EC-I've been playing in bands since I was 12 or 13 with a few years off to clean toilets in Antarctica and run a hostel in New Zealand. I grew up on bands like Unwound, Fugazi, Sonic Youth, and heavier things like Botch and Converge. In college I was obsessed with a lot of the Midwest touch and go/amrep scene, especially Shellac, Slint, Jesus Lizard, Dazzling Killman, and the Melvins.
CMM-How did Cushing get together and was there a specific mindset or direction you all set out to go in before you started writing your first songs?
RL-Initially Serge and I were just jamming on stuff that he had already started on. Then we got Sean Hadley involved and it just started to head toward a sound that evoked some of those 90's influences with a little bit of kraut rock thrown in. At least that's what i remember.
SV-Right. When Ric and I started playing I think it could have gone in a few different directions depending on who else came on board. Initially, I had no intention of singing…a different singer could have pulled us one way or the other. I think Sean came on board and I started signing around the same time and it just evolved naturally from there. And Evan fit in great after Sean left. We have a lot of common influences and we all get along really well.
CMM-I've read the name of the band is a tribute to actor Peter Cushing as well as an island of the same name off the Portland coast. What drew you all to the word Cushing. Also assuming you guys are big Star Wars fans what did you all think of the CGI recreation of Peter Cushing as Grand Moff Tarken in Rouge One?
SV-I was drawn to the word because it had different meanings and it links us to Maine. And for me, I always associate Peter Cushing with the old Hammer movies more than Star Wars. His roles as Victor Frankenstein and Van Helsing are fantastic. Curse of Frankenstein, Horror of Dracula, Brides of Dracula etc. There are so many, great stuff.
EC-Total garbage. Rogue One had so much potential but fell flat for me. CGI has never done it for me, not to sound like a pretentious ass, but once you see a movie like Lawrence of Arabia it makes it incredibly difficult to appreciate anything CGI. As with everything, analog is always preferable.
RL-Unlike Evan I thought they did a good job. Peter Cushing is dead. How else can you put him in a movie that starts pre A New Hope?
SV-I enjoyed it but my expectations weren't all that high. I was entertained. But CGI Peter Cushing did make me cringe a bit. A little more restraint with the CGI would have been better. And I'm sure this will open the flood gates for deceased actors making all sorts of appearances. How long before we get some high quality CGI celebrity porn?
CMM-The bands latest E.P. "Curse Of Cushing" was recorded and mixed by Todd Hutchisen at Acadia Recording Company. What was the writing and recording process like and what was it like working with Todd?
EC-I love Todd, he is always ready, willing, and able to capture the results of whatever crazy rabbit hole one might go down. We did the basic tracking live in the same room and then Serge and I went back a couple more times to add the more textural elements.
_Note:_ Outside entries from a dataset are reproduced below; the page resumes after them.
A fitted model's guesses for known or invented materials

amorphous AlTeSe (atomic ratio Al:Te:Se = 13:33:54) was studied in ML-r2SCAN+rVV10 (remark: a learned potential made the glass), where its mean bond length ⟨d⟩ equals 2.50 Å.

Estimates, from a fitted model

# ML-estimated band gap [eV]
TaAg3Se4, 2.3
CuBi2S0.12O5.88, 1.4
In2Cr(PS4)3, 2.0
Cs2In2SiSe6, 2.5
BaVF7, 3.9
Cs0.95Rb0.05EuBr3, 2.9
Ti0.6Mn0.4Se2O6, 2.8
Rb2HfBr6, 4.0
Cu0.01Sb0.6Bi1.4Se2S, 0.68
Y2C3N6, 4.1
Rb2Sr3(V2O7)2, 3.1
Ag2Ga2S3Se, 2.4
Ga4C3, 1.6
GdMo0.25Mn0.75O3 (#62), 1.8
SrZn(IO3)4, 4.1
SrHf0.43Ti0.57O3, 3.4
# ML estimates for real and hypothetical materials

compound, space group, theory, result
GdNa7GaV7Cl48, Cm, ML-r2SCAN, density 2.32 g/cm³
YRh2, Cmcm, ML-r2SCAN, mean interband ε2 from 800 to 2500 nm 53.5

* AlGeZr4 (P21/m): ML-r²SCAN plasma energy 2.64 eV
* single-layer WSe2 supported on Ru(0001): ML-r²SCAN+rVV10 energy per unit area to separate the interface into unrelaxed slabs 1.30 J/m^2
* AgAl2Ca4Sb3Se5 (R3): ML-HSE06+D3 estimated E_gap 1.16 eV
* Se51S32As17 glass: ML-r²SCAN with HSE06's shift (remark: a learned potential made the glass; this method failed a lab check) estimated E_Tauc 1.70 eV
* PtSbSc (F-43m), W(Sb): ML-DD-RSH-CAM (remark: further charges may be stable) trap level Et − Ev (+1/0) 0.08 eV
* film of Tl on β-Ga2O3(010): ML-r²SCAN with HSE06 band edges (remark: this method failed a lab check) n-type barrier height 0.87 eV
* AgBr6H8N2Pd (P-4m2): ML-r²SCAN intrinsic resistivity at 300 K 50 μΩ-cm
* Ge4Mn9O16Ti3 (C2/c): ML-GW (G₀W₀@r²SCAN) estimated E_gap 1.06 eV
* TmHf9N9 (P-1), (01-1) surface: ML-RPBE RPBE-calculated adsorption energy E_ads for CO -1.98 eV
* H6MnNaSr (F-43m): ML-r²SCAN average electron effective mass 3.9 mₑ
* Sc4Co3Se (P4/mmm): ML-r²SCAN plasma energy 2.99 eV
* O4SnZr (Cmmm), Al(Zr): an ML model of the study of a defect (r²SCAN, against HSE06's band edges, with one trapped carrier's self-interaction removed) (remark: further charges may be stable) defect formation energy at mid-gap under the most favorable growth conditions 1.25 eV
* Se60Sb19Ge15Te6 glass: ML-r²SCAN+rVV10 (remark: a learned potential made the glass) material density 4.75 g/cc
* IrPd on amorphous HfSiO4: ML-r²SCAN (remark: a learned potential made the glass; this method failed a lab check) Φm,eff 4.99 eV
* LiCo2VO6 (Cmc21): ML-HSE06 estimated E_gap 3.46 eV
* Ir4Mg4Pt3TaTe8 (P3m1), (01-13) face: ML-RPBE RPBE-calculated adsorption energy E_ads for CO -1.68 eV
* Hf2O12PoSn2Th (Pna21): ML-HSE06 estimated E_gap 4.34 eV
* LiDy2Rh (Fm-3m): ML-r²SCAN incompressibility 70 GPa
* K3CsCr2O8 (P-3m1): ML-r²SCAN (remark: without LO-TO splitting) top zone-centre optical mode 980 cm⁻¹
* monolayer MoSSe (S side down) on As(0001): ML-r²SCAN+rVV10 with HSE06 band edges (remark: this method failed a lab check) n-type barrier height 0.17 eV
* HgO3Zn2 (R-3m): ML-r²SCANh estimated E_gap 1.68 eV
* KCu4S4 (P-3m1), (11-20) surface: ML-r²SCAN WF 4.64 eV
* C2GdLiO6 (C2/c), (301) face: ML-r²SCAN E_surf 0.54 J/m^2
* single-layer GeS supported on graphite: ML-r²SCAN+rVV10 with HSE06 band edges (remark: this method failed a lab check) n-type barrier height 1.55 eV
* trigonal Ca2Y2Se5 (calcium yttrium selenide) [P-3m1]: ML-r2SCAN+rVV10 bulk modulus 37.6 GPa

Values estimated by a neural network for known or invented materials:

According to ML-r2SCAN with spin–orbit coupling, Sr3AlAs3 [Pnma] has a valence spin splitting coefficient α of 0.000 eV Å.
At the ML-r2SCAN with spin–orbit coupling level, ScC3N5 [P21/c, no. 14] shows a valence spin splitting coefficient α of 0.000 eV Å.
At the ML-r2SCAN with spin–orbit coupling level, C7H5ZnN3S2 [P21/c] shows a valence spin splitting coefficient α of 0.000 eV Å.
At the ML-r2SCAN with spin–orbit coupling level, Al4Zn3Te9Se [P21/c] shows a valence spin splitting coefficient α of 0.000 eV Å.
At the ML-r2SCAN with spin–orbit coupling level, C18H13PSe4 [P-1, no. 2] shows a valence spin splitting coefficient α of 0.000 eV Å.
At the ML-r2SCAN with spin–orbit coupling level, chromium titanium oxide (CrTi2O7) [P-3, no. 147] shows a valence spin splitting coefficient α of 0.000 eV Å.
At the ML-r2SCAN with spin–orbit coupling level, KYSiS4 [P21, no. 4] shows a valence spin splitting coefficient α of 0.071 eV Å.
According to ML-r2SCAN with spin–orbit coupling, HfMg3Zr2Ag6F24 [Pmmm, no. 47] has a valence spin splitting coefficient α of 0.000 eV Å.
According to ML-r2SCAN with spin–orbit coupling, C17H8F3N5 [P-1, no. 2] has a valence spin splitting coefficient α of 0.000 eV Å.
According to ML-r2SCAN with spin–orbit coupling, Fr5CuTe4O11 [P4/mmm, no. 123] has a valence spin splitting coefficient α of 0.000 eV Å.
At the ML-r2SCAN with spin–orbit coupling level, C2S (Ca2SiO4) [P42/ncm, no. 138] shows a valence spin splitting coefficient α of 0.000 eV Å.
According to ML-r2SCAN with spin–orbit coupling, Si11H12OS2 [P-1, no. 2] has a valence spin splitting coefficient α of 0.000 eV Å.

# Machine-learning estimates for known or invented materials (not first-principles results)

Q: What does ML-HSE06 give for YFO5 (C2/c)?
A: The estimated VBM–CBM gap is 3.26 eV.

Task: estimate the ML-HSE06 result for NaPr2TiO6 (P2_1/c) (remark: 4f levels left out).
Answer: estimated VBM–CBM gap 0.14 eV

Task: estimate the ML-HSE06 result for (NH4)3P3O6N3H3·H2O (P2_1).
Answer: estimated VBM–CBM gap 6.79 eV

Q: What does ML-HSE06 give for Cs4KNa3Li4F12 (P-1)?
A: The estimated VBM–CBM gap is 8.30 eV.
Machine-learning estimates (not first-principles results)

orthorhombic VTiKF6 in Imma; ML-r²SCAN+U (remark: without LO-TO splitting); highest zone-center phonon: 562 cm⁻¹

Estimates, from a fitted model

For each compound: ML-estimated elastic stiffness constant C13 [GPa]; ML-estimated formation enthalpy [eV/atom]; ML-estimated modulus of rigidity [GPa]; ML-estimated Vickers hardness [GPa]
Ge2Se: 16, -0.19, 20.9, 2.04
La1.9Ca0.1CuO4: 100, -2.95, 69, 6.8
PbCo3: 90, 0.16, 43.4, 3.09
Nb5N3: 180, -1.00, 136, 11.9
NbHgO3: 56, -2.11, 34.9, 4.69
Zn0.94Cu0.06O2H2: 27, -1.32, 17.7, 2.28
Al2Mg: 38, -0.04, 27.6, 1.88
PSe2: 8, -0.16, 9.3, 0.89
TiAs2: 63, -0.71, 79, 6.6
Mg0.18Zn0.82O: 100, -2.04, 44.7, 5.3
Sc0.5Zr0.5: 53, -0.12, 32.7, 1.35
Ga2Ag3: 65, -0.05, 28.0, 3.12
B2WO6: 34, -2.36, 37.8, 7.9
InSb0.71As0.29: 40, -0.18, 24.0, 2.89
NdCo0.6Cd0.4PO: 69, -1.98, 47.1, 5.7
## YAu2ZnW2 in P-3m1
ML-r2SCAN meta-GGA results
volume: 18.3 Å³ per atom

## CsV₂SbO₈ in Pnma
ML-r²SCAN + SOC results
conduction spin splitting: 0.0 meV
Learned estimates of DFT results for real and hypothetical materials.

| formula | symmetry | case | theory | remark | trap level Et − Ev (0/+) [eV] |
|---|---|---|---|---|---|
| BaK2O2 | I41/amd, tetragonal | missing O atom | ML-HSE06 | further charges may be stable | 2.96 |
| SrIn2O4 | P63/mcm, hexagonal | O self-interstitial | ML-r2SCAN with HSE06 band edges | further charges may be stable | 0.91 |
| Cu2HfTe2Se | C2/m, monoclinic | Nb substitutional on Hf | ML-DD-RSH-CAM | further charges may be stable | 0.11 |
| Ag2In2Te3S | C2 | O on Te's site | ML-HSE06 | further charges may be stable | 0.01 |
| TiVN3 | C2/c | Al on N's site | ML-HSE06 | further charges may be stable | 1.71 |
| Al3BC | Pnma, orthorhombic | P substitutional on C | ML-r2SCAN with HSE06 band edges | further charges may be stable | 1.07 |
| hexagonal Mg3BN3 | - | Si substitutional on B | ML-HSE06 | further charges may be stable | 0.53 |
| BiBO3 | P213, cubic | F substitutional on O | ML-HSE06 | further charges may be stable | 3.95 |
| Sr(NO3)2 | Pa-3, cubic | F substitutional on O | ML-r2SCAN with HSE06 band edges | further charges may be stable | 2.16 |
| YF3 | Pnma | Zr on Y's site | ML-HSE06 | further charges may be stable | 7.44 |
| Cu3B2GaSe6 | C2, monoclinic | Ni substitutional on Cu | ML-HSE06 | further charges may be stable | 0.38 |
| NaNbO3 | R3c, rhombohedral | missing O atom | ML-HSE06 | further charges may be stable | 4.25 |
| CuSnAsS | R3m, rhombohedral | Sn-on-Cu antisite | ML-r2SCAN with HSE06 band edges | further charges may be stable | 0.34 |
| Ba2GaTaO6 | P-1 | O vacancy | ML-DD-RSH-CAM | further charges may be stable | 4.27 |
| Ba2SiO4 | P-3m1, trigonal | Nd substitutional on Ba | ML-r2SCAN with HSE06 band edges | further charges may be stable; 4f levels left out | 5.16 |
| LuTaO4 | P2/c, monoclinic | Ge substitutional on Ta | ML-r2SCAN with HSE06 band edges | further charges may be stable | 0.74 |
| PtCNO6 | P1, triclinic | H in an interstitial position | ML-r2SCAN+rVV10 with HSE06 band edges | further charges may be stable | 1.44 |
| ZrRhSb | F-43m, cubic | Te substitutional on Sb | ML-DD-RSH-CAM | further charges may be stable | 1.44 |
| C16H16O5Bi | P-1, triclinic | S substitutional on O | ML-r2SCAN+rVV10 with HSE06 band edges | further charges may be stable | 0.51 |
| MgBi2Se4 | Fd-3m | Pb on Bi's site | ML-DD-RSH-CAM | further charges may be stable | 0.33 |
| BeGaBO4 | R-3 | interstitial O | ML-HSE06 | further charges may be stable | 1.10 |
| Ca2Y2AgSbSe7 | P-1 | F on Se's site | ML-r2SCAN+rVV10 with HSE06 band edges | further charges may be stable | 1.34 |
| BaLa2ZnS5 | I4/mcm, tetragonal | La-on-Zn antisite | ML-r2SCAN with HSE06 band edges | further charges may be stable | 2.31 |
| Bi6ZnO7(PO4)2 | C2 | Cl on O's site | ML-HSE06 | further charges may be stable | 3.48 |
{"formula": "Zn9Rh2Y3", "sg": "Immm, no. 71", "xc": "ML-r2SCAN", "incompressibility [GPa]": 96}
{"formula": "HoScOs", "sg": "P-62m", "xc": "ML-r2SCAN", "incompressibility [GPa]": 108}
{"formula": "W3NbHfLi", "sg": "Imma, no. 74", "xc": "ML-r2SCAN", "incompressibility [GPa]": 173}
{"formula": "La2CsCl7", "sg": "Cmmm, no. 65", "xc": "ML-r2SCAN+rVV10", "incompressibility [GPa]": 28.0}
{"formula": "Mo5Co2P2O19", "sg": "C2, no. 5", "xc": "ML-r2SCAN", "incompressibility [GPa]": 70}
{"formula": "Ca4TeS3", "sg": "Pm-3m, no. 221", "xc": "ML-r2SCAN", "incompressibility [GPa]": 54}
{"formula": "Sr2YTaO6", "sg": "C2", "xc": "ML-r2SCAN+rVV10", "incompressibility [GPa]": 146}
{"formula": "Ba4Ca5Si3Ag6Au21", "sg": "P-4m2, no. 115", "xc": "ML-r2SCAN", "incompressibility [GPa]": 76}
{"formula": "SrCoRuTe2", "sg": "I-4m2", "xc": "ML-r2SCAN", "incompressibility [GPa]": 57}
{"formula": "VHf3N3", "sg": "I-43m, no. 217", "xc": "ML-r2SCAN", "incompressibility [GPa]": 237}
{"formula": "Pd4MoNi3", "sg": "P6_3/m, no. 176", "xc": "ML-r2SCAN", "incompressibility [GPa]": 206}
{"formula": "SnRh2LaP", "sg": "P4/nmm, no. 129", "xc": "ML-PBEsol", "incompressibility [GPa]": 144}
{"formula": "GaIrLa2", "sg": "Amm2, no. 38", "xc": "ML-r2SCAN+rVV10", "incompressibility [GPa]": 68}
{"formula": "Nb6TaZr", "sg": "Amm2, no. 38", "xc": "ML-r2SCAN", "incompressibility [GPa]": 162}
{"formula": "Dy20Li4O31", "sg": "P1, no. 1", "xc": "ML-r2SCAN", "incompressibility [GPa]": 134}
{"formula": "LaCa3Si2C2", "sg": "P2/m, no. 10", "xc": "ML-r2SCAN", "incompressibility [GPa]": 53}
Estimates, from a fitted model

Columns: ML-estimated band gap [eV]; ML-estimated Hill shear modulus [gigapascals]; ML-estimated melting point [K]; ML-estimated thermal expansion coefficient [ppm/K]
SrSb2S4, 1.78 16.2 960 17.0
SeI2O6, 3.21 15.8 590 27.5
potassium terbium selenide KTbSe2, 3.02 24.4 1700 16.3
EuCsSiTe4, 1.26 8.3 1000 21.8
CsKCl2, 8.18 8.5 920 40.4
Ga2Rb2S6Sn, 2.72 12.6 1100 19.4
trigonal Ba2Cl5O6 [P-31m], 4.55 10.8 600 30.1
Ce2SrNa3SbS7, 2.02 23.3 1400 16.6
iron scandium oxide Fe1.6Sc0.4O3, 1.98 77 1800 9.4
Ge0.1SPb0.9, 0.84 22.7 1100 19.9
Sb13Br3O17, 2.83 19.2 930 17.1
calcium strontium magnesium phosphide CaSrMgP2, 1.97 34.6 1600 13.2
AsPAg0.9Au0.1, 0.95 25.6 890 13.3
Ba10Ge16Bi6O51, 3.58 34.5 1400 8.4
BaK(BS2)3, 3.41 10.1 920 19.9
lithium sodium iridium oxide Li0.05Na1.95IrO3, 0.33 36.8 1200 18.7
KMg4B3O9, 5.82 51 1600 12.6
FeS0.98Se0.02, 0.82 34.3 1400 17.8
O0.7Te0.3, 3.09 32.2 970 13.1
europium lead sulfide Eu0.08Pb0.92S, 0.77 27.9 1300 19.5
Y0.4Tb0.6O0.7H1.6, 2.88 57 1600 12.7
tetragonal MnY2Ge2S6O [P-421m], 2.45 29.5 1300 8.6
Sr2Zn0.9Ni0.1TeO6, 4.09 51 1800 11.9
SrCsCO3F, 6.36 21.8 1300 19.0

Properties predicted by machine learning for real and hypothetical materials (not first-principles results)

Within ML-r2SCAN, Hf2CrPtSn2 (space group I-42d) is found to have a size of hydrostatic d of 0.09 pC/N.

HfTa2Nb2 (space group Cmcm) was studied in ML-r2SCAN, where its reflectance (650 nm) equals 65.0 %.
# ML estimates for known or invented materials (not calculations)

Sc2FeAu5B2 (101) surface (space group P4/mbm, #127)
functional: ML-r²SCAN
E_vac − EF: 4.12 eV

Learned estimates of DFT results for known or invented materials.

We ran ML-r2SCAN meta-GGA on Sr2InAlO5 in Ima2 (at 300 K) and found that its lattice thermal conductivity κ_pure of isotopically pure material is 2.66 W/(m·K). When AgPO4 in C2/c is calculated with ML-r2SCAN meta-GGA, the effective mass of electrons is 4.3 m_0. We ran ML-r2SCAN+U on BeMo2O4 in Pnma and found that its K0 is 197 GPa. When monolayer WSe2 on HfN(100) is calculated with ML-r2SCAN+rVV10, the work of separation without relaxation is 1.15 J/m^2. When SnGe6C in I-42m is calculated with ML-HSEsol, the predicted band gap is 0.10 eV. We ran ML-r2SCAN+rVV10 on SrMnGaP in P4/nmm and found that its ωp is 3.92 eV. When melt-quenched amorphous Zr0.45Si0.34Y0.21Ox is calculated with ML-r2SCAN+rVV10 (remark: a learned potential made the glass), the elastic modulus is 107 GPa. When a V_O center in Hf3Ti3Tl4Pb4O18 in P1 is calculated with ML-DD-RSH-CAM (remark: further charges may be stable), the charge-state transition level (+/0) referenced to the VBM is 2.39 eV.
Machine-learning estimates for real and hypothetical materials (not calculations).

* BaNiRuAs2 (I-4m2): ML-r2SCAN spin polarization P of the electric current 13 %
* cubic K2Ca6Cu2Ir4Rh5 (Fm-3m): ML-r2SCAN lightness (L*) 79.6
* rhombohedral NbIn6W (R3m): ML-r2SCAN maximum phonon gap 10 cm-1
* monoclinic LaWO4I (C2/m): ML-r2SCAN + SOC VB spin splitting 0.00 meV
* monoclinic NaBiGeS3 (P21/m): ML-r2SCAN+rVV10 effective hole mass along the crystallographic c axis 1.69 m_e
* cubic Y12Pt6Bi (Im-3): ML-r2SCAN resistivity–mean free path product (ρλ) 40.7 ×10⁻¹⁶ Ω m²
* monoclinic ordered Mg0.5Cd0.5F2 (C2/m): ML-r2SCAN+rVV10 predicted smallest direct band-gap energy Eg,dir 5.04 eV
* Ba10H28ClN5O11S (C2): ML-r2SCAN + SOC r²SCAN bandgap including SOC 3.58 eV
* Sc2Pd5In (I4/mmm): ML-r2SCAN daylight transmittance of a 10 nm film 16.2 %
* trigonal Sc3AsO6 (P-3m1), V_As, Δμ at the growth limit of lowest defect ΔHf: ML-r2SCAN with HSE06 band edges (remark: further charges may be stable) defect formation energy of the +1 charge state for EF at the valence band edge 2.49 eV
* hexagonal ErGa4MoW4 (P63/mmc): ML-r2SCAN (remark: 4f moments left out) site magnetic moment (max.) 0.303 μB
* tetragonal TiFe4Au4 (I4/mmm): ML-r2SCAN reflectivity for light of wavelength 633 nm 60.7 %
* triclinic Rb6Np2WF22 (P-1): ML-r2SCAN+U bandwidth of spin-wave excitations 0.42 meV
* CsKOsO4 (I-4): ML-r2SCAN E_coh 4.51 eV atom⁻¹
* orthorhombic Al4CaS7 (Pmm2): ML-r2SCAN vibrational free energy F_vib at T = 298 K 12 meV per atom
* orthorhombic CeZr2Si (Cmcm): ML-r2SCAN magnitude of the spin polarisation of the Fermi-level density of states 5.0 %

Neural-network predictions for known or invented materials (not first-principles results):

cubic MgO2 (magnesium dioxide) (Pa-3, No. 205), point defect Cl_O / ML-HSE06 (remark: further charges may be stable) / transition level above valence band (0/-1): 3.28 eV
tetragonal AgCuCdSiTe4 (I-4, No. 82), point defect Ga_Cd / ML-r²SCAN+rVV10 with HSE06 band edges (remark: further charges may be stable) / transition level above valence band (0/-1): 1.06 eV
monoclinic In2MoO4(TeO3)2 (P2_1/c, No. 14), point defect Au_In / ML-DD-RSH-CAM (remark: further charges may be stable) / transition level above valence band (0/-1): 2.58 eV
trigonal LaCdAsSe (P3m1, No. 156), point defect Li_Cd / ML-r²SCAN with HSE06 band edges (remark: further charges may be stable) / transition level above valence band (0/-1): 0.03 eV
ZnBe2Se3 (Cc), Li on Zn's site / ML-r²SCAN with HSE06 band edges (remark: further charges may be stable) / transition level above valence band (0/-1): 0.21 eV
hexagonal CdTe (cadmium(II) telluride) (P6_422, No. 181), point defect Te_Cd / ML-DD-RSH-CAM (remark: further charges may be stable) / transition level above valence band (0/-1): 1.00 eV
monoclinic Ge2SiS4 (P2_1/c, No. 14), point defect N_S / ML-r²SCAN+rVV10 with HSE06 band edges (remark: further charges may be stable) / transition level above valence band (0/-1): 0.82 eV
trigonal BiB2Se4F (P3_2, No. 145), point defect Se_F / ML-HSE06 (remark: further charges may be stable) / transition level above valence band (0/-1): 0.88 eV
orthorhombic Nb2PS10 (P2_12_12, No. 18), point defect N_S / ML-r²SCAN+rVV10 with HSE06 band edges (remark: further charges may be stable) / transition level above valence band (0/-1): 0.94 eV
tetragonal AgMg2AlSe4 (I-42m, No. 121), point defect C_Se / ML-DD-RSH-CAM (remark: further charges may be stable) / transition level above valence band (0/-1): 1.67 eV
MgAl2Se2S2 (R-3m), N on S's site / ML-r²SCAN+rVV10 with HSE06 band edges (remark: further charges may be stable) / transition level above valence band (0/-1): 0.81 eV
tetragonal AgHg2AlSe4 (I-42m, No. 121), point defect Li_Hg / ML-HSE06 (remark: further charges may be stable) / transition level above valence band (0/-1): 0.04 eV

Neural-network predictions:

ML-DFT-r2SCAN predicts that amorphous 65.3SiO₂–20.7TeO₂–10.4CaO–3.6Al₂O₃ (mol%) (remark: a learned potential made the glass) has a static dielectric constant of 6.71. ML-r2SCAN+rVV10 with HSE06 band edges predicts that Pm-3m RuAl(110) on Pna21 ZnGeN2(010) (remark: this method failed a lab check) has an electron barrier of 1.23 eV.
formula & space group & functional & mean electron mass [m_e] \\
\hline
RbBa2Ni2F11 & I4/mmm & ML-r2SCAN+U+rVV10 & 5.3 \\
Ga$_{2}$Sr$_{3}$O$_{6}$ & P2$_{1}$ & ML-r2SCAN meta-GGA & 0.42 \\
Sr$_{8}$Sb$_{5}$Br & Iba2 & ML-r2SCAN+rVV10 & 0.67 \\
VAcTeO$_{6}$ & P$\bar{3}$1c & ML-r2SCAN meta-GGA & 7.5 \\
As2S3 & C2/m & ML-r2SCAN+rVV10 & 0.33 \\
NaLiPb2Cl6 & P1 & ML-r2SCAN+rVV10 & 1.00 \\
Cu$_{2}$HfAc$_{2}$BaS$_{7}$ & I$\bar{4}$m2 & ML-r2SCAN+rVV10, without spin-orbit coupling, over all directions & 0.67 \\
ordered Sr$_{0.5}$Ca$_{0.5}$Mg$_{2}$MoN$_{4}$ & P2$_{1}$3 & ML-r2SCAN meta-GGA & 3.2 \\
According to ML-r²SCAN, the Ca₂Rh₅P₄(111) surface (Fmmm) has a surface energy γ of 1.18 J/m².

At the ML-r2SCAN+rVV10 with HSE06 band edges level, a film of orthorhombic W₂C(101) on cubic BaZrO₃(110) (remark: this method failed a lab check) shows a Schottky barrier to the conduction band of 0.77 eV.

According to ML-HSE06, Cl_{O} in t-zirconium oxide (remark: further charges may be stable) has a transition level ε(+/0) measured from the VBM of 5.27 eV.

At the ML-r2SCAN+rVV10 level, the (103) surface of Cr3Fe2 (I4/mmm) shows a surface energy γ of 2.87 J/m².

{"formula": "Co₂Mn₃O₉", "sg": "C2/c", "xc": "ML-r2SCAN+U", "predicted band gap [eV]": 1.3}
{"formula": "ordered Ba₀.₄Ca₀.₆CN₂", "sg": "Pbcn", "case": "Li atom occupying a Ca lattice site", "xc": "ML-HSE06", "remark": "further charges may be stable", "transition level above valence band (0/-1) [eV]": 0.6}
{"formula": "NaCs₂PtO₄", "sg": "I4̄m2", "xc": "ML-r²SCAN", "predicted band gap [eV]": 0.8}
{"formula": "IrPS", "sg": "Pca2₁", "case": "(012) facet, from the bulk band edges", "xc": "ML-HSE06", "ionization potential [eV]": 6.3}
{"formula": "NbPd₃/gallium nitride (101̄0) Schottky contact", "xc": "ML-r2SCAN with HSE06 band edges", "remark": "this method failed a lab check", "electron barrier [eV]": 0.8}
{"formula": "MgSb₂O₄", "sg": "Pbcm", "case": "(100) facet, from the bulk band edges", "xc": "ML-r²SCAN", "ionization potential [eV]": 5.5}
{"formula": "La₆Ta₁₀Cu₉Ge₁₂Pt₉", "sg": "P4̄m2", "xc": "ML-r²SCAN", "predicted band gap [eV]": 0.0}
{"formula": "Na₅Ga₂Fe₃F₂₀", "sg": "Pm", "xc": "ML-r2SCAN+U", "hole mass [m_e]": 13}
{"formula": "aluminum(110)/monolayer germanium monosulfide junction", "xc": "ML-r2SCAN+rVV10", "unrelaxed work of separation [J/m²]": 1.1}
{"formula": "NbCuSc₂", "sg": "Fm3̄m", "case": "(211) facet", "xc": "ML-r²SCAN", "work function [eV]": 3.3}
{"formula": "ordered RhIn₀.₅Al₀.₅", "sg": "P4/mmm", "case": "(102) facet", "xc": "ML-r²SCAN", "work function [eV]": 4.8}
{"formula": "Ag₃PSe₄", "sg": "Pmn2₁", "case": "N atom occupying a Se lattice site", "xc": "ML-r2SCAN with HSE06 band edges", "remark": "further charges may be stable", "transition level above valence band (0/-1) [eV]": 0.1}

Neural-network predictions for real and hypothetical materials (not simulated directly).

When InAs0.6875P0.3125/In0.25Al0.75As0.5Sb0.5 on InP(001) is calculated with ML-HSE06+SOC (remark: this method failed a lab check), the hole barrier from the first layer into the second is -0.2 eV.
We ran ML-HSE06+SOC on the junction between InxGa1−xAs (x = 0.9375) and AlxGa1−xAs (x = 0.0625) on a (110) InP substrate (remark: this method failed a lab check) and found that its hole barrier from the first layer into the second is 0.1 eV.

## intermetallic HfCrMn6 (space group P4/mmm, no. 123)
ML-DFT (r2SCAN) results
spin polarisation at Fermi level: -17 %

## Na4Bi3GaO8 (space group R-3m)
ML-r2SCAN shifted to the HSE06 gap results
direct absorption at 589 nm: 0.0 per μm

## scandium rhodium antimonide ScRhSb (space group F-43m, no. 216)
ML-DFT (r2SCAN) results
reflectance (550 nm): 36.7 %

## silver beryllium indium selenide AgBe2InSe4 (space group I-42m, no. 121)
ML-r2SCAN+rVV10 shifted to the HSE06 gap results
refractive index at 589 nm (along c): 2.77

Learned estimates of DFT results for real and hypothetical materials (not calculations).

Zn3Pt4Mn (space group I4/mmm) | ML-DFT (r2SCAN) | Drude plasma energy ħΩ_p 4.7 eV
LaYCoBiO6 (space group P1) | ML-r2SCAN+rVV10 | E_f -2.6 eV atom⁻¹
AlPt5B (space group P4/mmm), (112) surface plane | ML-RPBE | CO adsorption energy (RPBE) -1.6 eV
amorphous Zn36In23As22W19 oxide | ML-r2SCAN+rVV10 (remark: a learned potential made the glass) | Young modulus 70 GPa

SV-Yeah, Todd's great and understood our sound and what we were going for. The basic tracks were done in a day, including vocals. I went home and recorded some extra guitar and synth bits and then Evan and I added a few more things in the studio. Evan added an extra guitar on Assholes and I added some sleigh bells and piano plinking.
CMM-Any particular gear you all used during the sessions?
SV-My set-up is fairly straightforward. A Gibson Les Paul XR-1 through a Marshall JCM800. I used a Fender Mustang and Guild S70-D in a couple places. And I use a custom fuzz / distortion combo pedal with oscillation switches that Evan built.
EC-On Assholes we ran a stainless steel egg slicer with a piezoelectric transducer through my bass amps. I run a stereo rig starting with a Kramer Aluminum-neck bass which goes into two separate effects chains which go into their respective GK head and 1x15" cab (see diagram).
CMM-What's the music scene like in Portland Maine? Any stand out bands and venues you all recommend?
EC-Check out An Anderson, they'll blow your mind.
SV-Yeah, they’re great. Crystal Canyon - this is Todd from Acadia and my wife, Lynda Mandolyn so I'm a little biased. They're finishing up their debut record which is going to be amazing. I also like Purse a lot. The scene is pretty small but its alive and everyone has a lot of passion for what they're doing. Like a lot of cities, its a struggle for alternative spaces to thrive and stay open. The number of places that can accommodate a loud rock band are limited. SPACE Gallery is probably our favorite local venue. They get a good number of national acts but they also host a lot of local bands too.
CMM-(For Ric) I hear you have worked in the movie business a bit. How did you get into that line of work and what films have you worked on? Any interesting on set stories you an share?
RL-I went to Hampshire College to study film but it ended up being too art based for me - I wanted to do narrative. So I sort of forgot about it until I moved back to Maine, Portland, and stumbled into the local commercial/industrials market. I was non union doing that when In The Bedroom was being filmed in Maine. I had friends in the union that knew I was a grip and when they needed extra grips they mentioned me. I got on the movie but I had to join the union (which was what I wanted to do anyway). So I worked on that film, Session 9, A Good Day To Die, Mona Lisa Smile, The Departed, Gone Baby Gone, The Fighter, Shutter Island, Evenings, The Proposal, Ted, Noah, RIPD, American Hustle, Zookeeper, there are some more there I know I'm forgetting.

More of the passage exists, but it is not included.